**SELECTED EXTRACT**

- Intel introduces new security technologies to help secure sensitive workloads and enable new opportunities to unleash the power of data in its upcoming 3rd Generation Intel® Xeon® Scalable Platform, code-named “Ice Lake.”
- Proven Intel® Software Guard Extensions comes to the volume mainstream server platform with Ice Lake, along with new technologies that include Intel® Total Memory Encryption, Intel® Platform Firmware Resilience and new cryptographic performance accelerators to address today’s most pressing data protection concerns.
- With revolutionary new capabilities, Intel’s approach is to drive continuous innovation and deep collaboration with technology partners to improve the confidentiality and integrity of data.
SANTA CLARA, Calif., Oct. 14, 2020 – Intel today unveiled the suite of new security features for the upcoming 3rd generation Intel® Xeon® Scalable platform, code-named “Ice Lake.” Intel is doubling down on its Security First Pledge, bringing its pioneering and proven Intel® Software Guard Extension (Intel® SGX) to the full spectrum of Ice Lake platforms, along with new features that include Intel® Total Memory Encryption (Intel® TME), Intel® Platform Firmware Resilience (Intel® PFR) and new cryptographic accelerators to strengthen the platform and improve the overall confidentiality and integrity of data.

**PROBLEM TO WORK ON**
According to the Intel announcement above, what is the code name of the 3rd generation Xeon Scalable platform?

**DATA SECTION**

Simulation summary

PBE+D3(BJ) run on rhombohedral InGaAsSb (space group R3m, rhombohedral), [0001] axis strained uniaxially by -1% finished: density of states N(E) averaged over approximately EF ± 0.2 eV = 0.100 states/eV per atom
GW (G0W0@PBE) run on monoclinic BaC2 (space group C2/c, monoclinic) finished: computed smallest direct gap = 4.010 eV
LAK run on orthorhombic Cs2AuInCl6 (space group Pmn2_1, orthorhombic), under an applied pressure of 4 GPa finished: computed smallest direct gap = 1.591 eV
PET-MAD-S 1.6 (machine-learned potential) run on rhombohedral Ti2Si3C5 (space group R3m, rhombohedral) finished: shear modulus (VRH average) = 106.9 GPa, Young's modulus E in the Hill approximation = 269.2 GPa, elastic stiffness c11 = 369.3 GPa, elastic stiffness c12 = 91.72 GPa, elastic stiffness c13 = 97.07 GPa, elastic stiffness c33 = 365.9 GPa
PBE run on HfZr2NbO8 (space group P-4m2), -1.5% biaxial strain in the (001) plane (remark: doubtful: the average over energy may be far from the value at the Fermi level itself, and can even change the other way) finished: density of states N(E) averaged over approximately EF ± 0.4 eV = 0.263 states/eV per atom
PET-OMat-S (machine-learned potential) run on trigonal In2GaAsSb2 (space group P3m1, trigonal) finished: formation enthalpy = -0.15 eV/atom
GFN1-xTB (tight binding) run on rhombohedral Ti5CN4 (space group R-3m, rhombohedral), (0001) biaxial strain, ε∥ = +2%, ε⊥ = 0 finished: strain-induced change in total energy = 14.14 meV per atom, mean biaxial stress (tension positive) = 10.08 GPa
PBEsol run on cubic perovskite LaAlO3, (111) biaxial strain, ε = +2.4% (remark: doubtful) finished: harmonic average of the effective mass of holes over crystal directions = 0.907 m₀
rev-vdW-DF2 run on trigonal WMo2Te6 (space group P3m1, trigonal) finished: formation enthalpy = -0.18 eV/atom
HSE06@PBE run on CuAu-type InGaP2, [110] axis strained uniaxially by +0.75% finished: computed energy gap = 1.71 eV; vs experimental value: unstrained In0.5Ga0.5P (alloy): band gap = 1.99 eV (13 K, direct)
LDA run on hexagonal K5AgTe3 (space group P-62m, hexagonal) finished: average volume per atom = 40.1 Å^3/atom
Stillinger-Weber (force field) run on hexagonal Hg2SSe (space group P6_3mc, hexagonal) finished: softest optical mode frequency at q = 0 (negative if unstable) = 32.80 cm^-1
PET-OMAD-S (machine-learned potential) run on tetragonal NbGe2 (space group I4/mmm, tetragonal) finished: average volume per atom = 16.0 Å^3/atom
SevenNet-0 (machine-learned potential) run on Sn3N2P2 (space group P21/m) (remark: doubtful: it relaxed to a cell whose proportions differ from the given one's by over 8%) finished: average volume per atom = 22.3 Å^3/atom
PBE run on GaSe, nanosheet finished: softest optical mode frequency at q = 0 (negative if unstable) = 52.22 cm^-1
PET-OMAD-S (machine-learned potential) run on Ti2NbN3 (space group I4/mmm) finished: average volume per atom = 9.7 Å^3/atom
r2SCAN run on orthorhombic Ge3Si11 (space group Imm2, orthorhombic), +3% uniaxial deformation along [100], cell otherwise fixed finished: harmonic average of the effective mass of holes over crystal directions = 0.201 m₀, strain-induced change in total energy = 10.43 meV per atom, uniaxial stress (tension positive) = 5.298 GPa
TPSS run on hexagonal MnTe (space group P6_3/mmc, hexagonal), (0001) biaxial strain, ε = +2.4% (remark: doubtful) finished: density of states N(E) averaged over approximately EF ± 0.2 eV = 0.241 states/eV per atom
PBE run on ScInN2 (space group P4/mmm) finished: shear modulus (VRH average) = 113.3 GPa, Young's modulus E in the Hill approximation = 281.0 GPa, elastic stiffness c11 = 359.9 GPa, elastic stiffness c12 = 68.57 GPa, elastic stiffness c13 = 121.4 GPa
r2SCAN run on MnP-type FeAs (space group Pnma, orthorhombic), (010) biaxial strain, ε∥ = +2.4%, ε⊥ = 0 finished: magnetization M = 0.00 μB/atom
PBEsol run on GeTiO3 (space group P4mm) (remark: without LO-TO splitting) finished: highest optical phonon frequency at Γ = 822 cm^-1
PBEsol run on tetragonal Ag2Cu2Al (space group I4mm, tetragonal), (001) biaxial strain, ε∥ = -2.4%, ε⊥ = 0 finished: ⟨dNN⟩ = 2.530 angstrom, min. Ag–1NN distance = 2.615 angstrom, longest Ag bond length in the first coordination shell = 3.093 angstrom
SCC-DFTB (tight binding) run on hcp Ag (space group P63/mmc), -1.2% biaxial strain in the (10-10) plane finished: average volume per atom = 19.2 Å^3/atom; vs experimental value: unstrained Ag (P63/mmc): volume = 17.81 Å³/atom (diffraction)
PBE+D3(BJ) run on trigonal Pb2CdI6 (space group P3m1, trigonal) finished: electron effective mass m* = 0.60 m₀
HSE06 run on SnGe3Se4 (space group Pm), -3.6% uniaxial strain along [010] finished: computed smallest direct gap = 1.263 eV
PBE run on orthorhombic VNiZn (space group Imm2, orthorhombic) finished: average volume per atom = 12.5 Å^3/atom
PET-OMat-S (machine-learned potential) run on monoclinic TiPt7Si5Ge3 (space group Pm, monoclinic) finished: average volume per atom = 16.0 Å^3/atom
r2SCAN run on Y2CdS4 thiospinel, under an applied pressure of 0.5 GPa finished: computed energy gap = 1.57 eV
PBE run on rhombohedral ZrMoN2 (space group R-3m, rhombohedral) finished: average volume per atom = 11.1 Å^3/atom
LDA run on tetragonal Sn (space group P4/nmm, tetragonal), [001] axis strained uniaxially by +2% (remark: doubtful: it relaxed to a cell whose proportions differ from the given one's by over 8%) finished: average volume per atom = 27.6 Å^3/atom; vs experimental value: unstrained Sn (I41/amd): volume = 27.05 Å³/atom (diffraction)
r2SCAN run on TiTaRu2 (space group P4/mmm) (remark: without LO-TO splitting) finished: highest optical phonon frequency at Γ = 279 cm^-1
PET-OMat-S (machine-learned potential) run on rhombohedral CoNi2Cu2 (space group R3m, rhombohedral) finished: K0 = 178 GPa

**TASK SOLUTION**
Ice Lake.